Task item: In the records below, find the line holding "With PBEsol, we" and the line holding "C<sub>8</sub>H<sub>10</sub>INO (P-1) by". Set down both, with every line between them, exactly.

[Saved entries]
********
Computed values

Calculations on V3Rh (Immm) with r²SCAN yield a g(E$_{F}$) of 0.82 per eV per atom. With r²SCAN, we obtain for FeIrAs4 (P2/m) a number of electrons in occupied 4p states per As atom of 3.4 and an occupied As 4p band center relative to the Fermi level of -4.00 eV. Calculations on YIr$_{2}$Al$_{2}$ intermetallic (P4/nmm, No. 129) with r²SCAN yield a mean imaginary part of the interband dielectric function from 800 to 2500 nm of 28. With r²SCAN, we obtain for Y2ScAu3 (P4/mmm) a 4d-projected local density of states at the Fermi level per eV per yttrium atom of 0.67, a 3d-projected local density of states at the Fermi level per eV per scandium atom of 0.73 and a 5d-projected local density of states at the Fermi level per eV per gold atom of 0.083. Calculations on Ba$_{2}$Pt$_{6}$BSb (R$\bar{3}$m, No. 166) with r²SCAN yield a number of electrons in occupied 5s states per Sb atom of 1.6, an occupied Sb 5s band center relative to the Fermi level of -10.66 eV, a number of electrons in occupied 5p states per Sb atom of 3.6 and an occupied Sb 5p band center relative to the Fermi level of -4.33 eV. With r²SCAN, we obtain for VNiPd intermetallic (Imm2, No. 44) a net spin moment of 0.0 μ_B/atom. Calculations on TaOBr$_{2}$Cl (C2/m, No. 12) with r2SCAN+rVV10 yield an electron effective mass of 3.10 m₀. Calculations on Ca$_{3}$Pt$_{8}$Au intermetallic (R3m, No. 160) with r²SCAN yield an intraband plasma frequency of 4.17 eV, a √⟨v_F²⟩ of 4.34 ×10⁵ m/s, a ρ$_{0λ}$ product of 14.1 ×10⁻¹⁶ Ω m², a ħω_p,min of 4.02 eV, a maximum plasma frequency of 4.24 eV and a ρ$_{0λ}$ along the best axis of 14.0 ×10⁻¹⁶ Ω m². Calculations on Zn17In2 (R-3m) with r²SCAN yield a g(E$_{F}$) of 0.30 per eV per atom. Calculations on nickel tin germanide (NiSnGe) (F$\bar{4}$3m, No. 216) with r²SCAN yield a 3d-projected local density of states at the Fermi level per eV per nickel atom of 0.41, a 5s-projected local density of states at the Fermi level per eV per tin atom of 0.11, a 5p-projected local density of states at the Fermi level per eV per tin atom of 0.19, a 4s-projected local density of states at the Fermi level per eV per germanium atom of 0.086 and a 4p-projected local density of states at the Fermi level per eV per germanium atom of 0.22. Calculations on sodium strontium silver telluride (NaSrAg$_{2}$Te$_{4}$) (I4mm, No. 107) with r2SCAN+rVV10 yield a number of electrons in occupied 4d states per Ag atom of 9.9, an occupied Ag 4d band center relative to the Fermi level of -4.14 eV, a number of electrons in occupied 5s states per Te atom of 1.9, an occupied Te 5s band center relative to the Fermi level of -11.09 eV, a number of electrons in occupied 5p states per Te atom of 4.7 and an occupied Te 5p band center relative to the Fermi level of -2.61 eV. With r2SCAN+rVV10, we obtain for cesium rubidium titanium bromide (CsRbTiBr$_{6}$) (P312, No. 149) an electron effective mass in the ab plane of 36 m₀ and a conduction-band effective mass along c of 4.3 m₀.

DFT results

According to HSE06 on r2SCAN geometries, the recoil ejection of SiH3 from the surface of surface formed when 13.5 H atoms per nm² are added to clean Si(100) with p(2×2) dimer buckling (entire SiH3 fragment knocked perpendicularly away from the surface, initially held by 1 Si–Si bond with its Si atom 0.90 Å lower than the highest atom, lateral cell area 1.18 nm², 0 K) (remark: the same calculation in r2SCAN missed its lab check on differences between elements' cohesive energies) has a rigid separation energy of neutral SiH3 from the surface (no atoms relaxed) of 2.98 eV.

We ran DFT-r2SCAN on MnFeCo2 [P4/mmm] and found that its volume is 11.5 Å³ per atom.
We ran DFT-r2SCAN on HfNi [Pnma, No. 62] and found that its volume is 16.0 Å³ per atom.
When ordered Na0.5Li0.5Hf0.5Zr1.5N3 [P3_112, No. 151] is calculated with DFT-r2SCAN, the volume is 12.0 Å³ per atom.
We ran r2SCAN+rVV10 on Ba5YO6 [C2/m] and found that its volume is 19.3 Å³ per atom.
When TlMgI3 [Pnma, No. 62] is calculated with DFT-r2SCAN, the volume is 36.5 Å³ per atom.
We ran DFT-r2SCAN on InGaS3 [P6_1, No. 169] and found that its volume is 23.9 Å³ per atom.
When CuIn5S8 [F-43m, No. 216] is calculated with DFT-r2SCAN, the volume is 22.1 Å³ per atom.
When SrSn2Bi [R-3m] is calculated with r2SCAN+rVV10, the volume is 33.3 Å³ per atom.
When CdSiAs2 [Pna21] is calculated with r2SCANh, the volume is 23.9 Å³ per atom.
When Ag3SiO4 [P4/nmm, No. 129] is calculated with DFT-r2SCAN, the volume is 13.5 Å³ per atom.
We ran HSE06+D3 on silicon ditelluride (SiTe2) [P4_2/nmc, No. 137] and found that its volume is 29.7 Å³ per atom.
When LiYAlPN4 [I-4, No. 82] is calculated with DFT-r2SCAN, the volume is 10.7 Å³ per atom.
We ran DFT-r2SCAN on Ti3Sn2O8 [R-3m, No. 166] and found that its volume is 16.0 Å³ per atom.
We ran DFT-r2SCAN on Gd15CuO24 [R-3, No. 148] and found that its volume is 15.4 Å³ per atom.
When Mg8PtCd7Si16P32 [P-4] is calculated with r2SCANh, the volume is 20.7 Å³ per atom.
When ordered NaTa0.5Nb0.5Te2 [P-6m2, No. 187] is calculated with r2SCAN+rVV10, the volume is 25.0 Å³ per atom.
We ran DFT-r2SCAN on InRe3N6 [P6_322, No. 182] and found that its volume is 11.8 Å³ per atom.
Measurements on Ti5Ge3 (P63/mcm) find a volume of 16.06 Å³/atom (diffraction). We ran DFT-r2SCAN on Ti5Ge3 [P6_3/mcm, No. 193] and found that its volume is 16.0 Å³ per atom.
When (SF6)(F2) [C2/m, No. 12] is calculated with r2SCAN+rVV10, the volume is 12.8 Å³ per atom.
When Li2Pt3Cu2 [Ibam, No. 72] is calculated with DFT-r2SCAN, the volume is 14.0 Å³ per atom.
When K4CaUSi4O14 [P-4n2] is calculated with DFT-HSE06, the volume is 15.4 Å³ per atom.
We ran DFT-r2SCAN on Cu11Au7Si2 [P4/mmm] and found that its volume is 13.7 Å³ per atom.
We ran r2SCAN+rVV10 on (CO2)(TeF6) [R-3, No. 148] and found that its volume is 14.5 Å³ per atom.
We ran DFT-r2SCAN on VAlSi10C12 [P-42m, No. 111] and found that its volume is 10.6 Å³ per atom.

Formula  Space group  Functional  Heat of formation [eV/atom]
In₂(CN₂)₃  R3̄c  r2SCAN  0.0
Zr₄PdCd  P4/mmm  r2SCAN  -0.3
Hf₃IrN  Cmcm  r2SCAN  -1.3
V₁₅FeC₈  Cm  r2SCAN  -0.5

With PBEsol, we obtain for a neutral Si-on-Te antisite in a sheet of Si2Te3 (30-atom cell) an average DOS within approximately ±0.4 eV of the Fermi level of 0.307 states/eV per atom.
With N12, we obtain for a Na<sub>In</sub> center (6-fold site) in In<sub>3</sub>S<sub>4</sub> in I4<sub>1</sub>/amd (substituted fraction x = 1/12) an average DOS within approximately ±0.4 eV of the Fermi level of 0.208 states/eV per atom.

TlHBr2 (I4/mcm), +4.5% shear strain between [110] and [001] by PBEsol => hole eff. mass (directional harmonic avg.) 0.526 m0, strain energy E<sub>s</sub> 1.143 meV atom⁻¹, shear stress τ 0.305 GPa
GeHfO<sub>3</sub> (Pm-3m), at 3 GPa by PBEsol (remark: doubtful) => hole eff. mass (directional harmonic avg.) 1.631 m0
Au2CdSiS4 (I-42m) by r2SCAN (remark: doubtful) => hole eff. mass (directional harmonic avg.) 0.278 m0
AuRhO<sub>2</sub> (R-3m), +5.4% shear strain between [1-100] and [0001] by BLYP (remark: doubtful) => hole eff. mass (directional harmonic avg.) 2.099 m0
C<sub>20</sub>H<sub>20</sub>S<sub>2</sub> (P-1), at 0.5 GPa by rVV10 (remark: doubtful: it relaxed to a cell whose proportions differ from the given one's by over 8%) => hole eff. mass (directional harmonic avg.) 3.026 m0
C<sub>8</sub>H<sub>10</sub>INO (P-1) by r2SCAN+D3(BJ) (remark: doubtful) => hole eff. mass (directional harmonic avg.) 4.531 m0
Ga<sub>3</sub>Al<sub>5</sub>P<sub>7</sub>As (R3m), +1.5% biaxial strain in the (0001) plane by r2SCAN => hole eff. mass (directional harmonic avg.) 0.326 m0, strain energy E<sub>s</sub> 5.534 meV atom⁻¹, average of the two in-plane principal stresses (tension taken as positive) 2.858 GPa
Pb3Hg4Se2Te5 (R3m) by PBEsol+D3(BJ) => hole eff. mass (directional harmonic avg.) 0.181 m0
MgSiO3 post-perovskite (Cmcm) by r2SCAN (remark: doubtful) => hole eff. mass (directional harmonic avg.) 1.126 m0
post-aragonite SrCO<sub>3</sub> by r2SCAN (remark: doubtful) => hole eff. mass (directional harmonic avg.) 1.705 m0
SbS<sub>2</sub> (C2/m), +3% biaxial strain in the (001) plane by LDA => hole eff. mass (directional harmonic avg.) 0.331 m0
C<sub>7</sub>H<sub>8</sub>N<sub>4</sub>O (P2<sub>1</sub>) by r2SCAN+rVV10 => hole eff. mass (directional harmonic avg.) 2.677 m0
Sr<sub>2</sub>BiTaO<sub>6</sub> (Fm-3m), on the lattice of Ba2BiTaO6 by PBEsol => hole eff. mass (directional harmonic avg.) 0.351 m0
Sn<sub>2</sub>Mg<sub>2</sub>SSe<sub>3</sub> (P3m1) by PBEsol (remark: doubtful) => hole eff. mass (directional harmonic avg.) 0.558 m0
BaLaBS<sub>4</sub> (C2/m) by r2SCAN (remark: doubtful) => hole eff. mass (directional harmonic avg.) 1.040 m0
BaSrTi2O6 (P4/mmm) by PBEsol (remark: doubtful) => hole eff. mass (directional harmonic avg.) 1.131 m0
Au<sub>2</sub>CdSiS<sub>3</sub>Se (Cm) by mBJ => hole eff. mass (directional harmonic avg.) 0.536 m0, median energy of optical excitations 5.733 eV
lithium niobate-type MgTiO<sub>3</sub>, +0.75% uniaxial strain along [1-100] by r2SCAN+rVV10 => hole eff. mass (directional harmonic avg.) 1.980 m0
GeSiCSn (I212121), +2% uniaxial strain along [010], other dimensions held by PBEsol (remark: doubtful) => hole eff. mass (directional harmonic avg.) 0.476 m0
AuInS<sub>2</sub> (P4<sub>2</sub>/m) by PBEsol (remark: doubtful: it relaxed to a cell whose proportions differ from the given one's by over 8%) => hole eff. mass (directional harmonic avg.) 0.942 m0
SiI<sub>3</sub>At (Pmn2<sub>1</sub>), at 6 GPa by rev-vdW-DF2 => hole eff. mass (directional harmonic avg.) 0.607 m0
ordered Zn0.5Cd0.5S0.25Se0.25Te0.5 (Amm2), -2.4% biaxial strain parallel to (001) by PBEsol+D3(BJ) (remark: doubtful: the differences between the cells may be largely numerical noise or rounding) => hole eff. mass (directional harmonic avg.) 0.170 m0
SrLu2HfO6 (R-3), +1% biaxial strain in the (0001) plane by HSE06 (remark: doubtful) => hole eff. mass (directional harmonic avg.) 3.260 m0
CsK<sub>2</sub>TlCl<sub>4</sub> (P2/m), +0.5% biaxial strain in the (010) plane by PBEsol => hole eff. mass (directional harmonic avg.) 1.759 m0, median energy of optical excitations 8.614 eV, strain energy E<sub>s</sub> 0.099 meV atom⁻¹, average of the two in-plane principal stresses (tension taken as positive) 0.151 GPa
********
Written solution:
With PBEsol, we obtain for a neutral Si-on-Te antisite in a sheet of Si2Te3 (30-atom cell) an average DOS within approximately ±0.4 eV of the Fermi level of 0.307 states/eV per atom.
With N12, we obtain for a Na<sub>In</sub> center (6-fold site) in In<sub>3</sub>S<sub>4</sub> in I4<sub>1</sub>/amd (substituted fraction x = 1/12) an average DOS within approximately ±0.4 eV of the Fermi level of 0.208 states/eV per atom.

TlHBr2 (I4/mcm), +4.5% shear strain between [110] and [001] by PBEsol => hole eff. mass (directional harmonic avg.) 0.526 m0, strain energy E<sub>s</sub> 1.143 meV atom⁻¹, shear stress τ 0.305 GPa
GeHfO<sub>3</sub> (Pm-3m), at 3 GPa by PBEsol (remark: doubtful) => hole eff. mass (directional harmonic avg.) 1.631 m0
Au2CdSiS4 (I-42m) by r2SCAN (remark: doubtful) => hole eff. mass (directional harmonic avg.) 0.278 m0
AuRhO<sub>2</sub> (R-3m), +5.4% shear strain between [1-100] and [0001] by BLYP (remark: doubtful) => hole eff. mass (directional harmonic avg.) 2.099 m0
C<sub>20</sub>H<sub>20</sub>S<sub>2</sub> (P-1), at 0.5 GPa by rVV10 (remark: doubtful: it relaxed to a cell whose proportions differ from the given one's by over 8%) => hole eff. mass (directional harmonic avg.) 3.026 m0
C<sub>8</sub>H<sub>10</sub>INO (P-1) by r2SCAN+D3(BJ) (remark: doubtful) => hole eff. mass (directional harmonic avg.) 4.531 m0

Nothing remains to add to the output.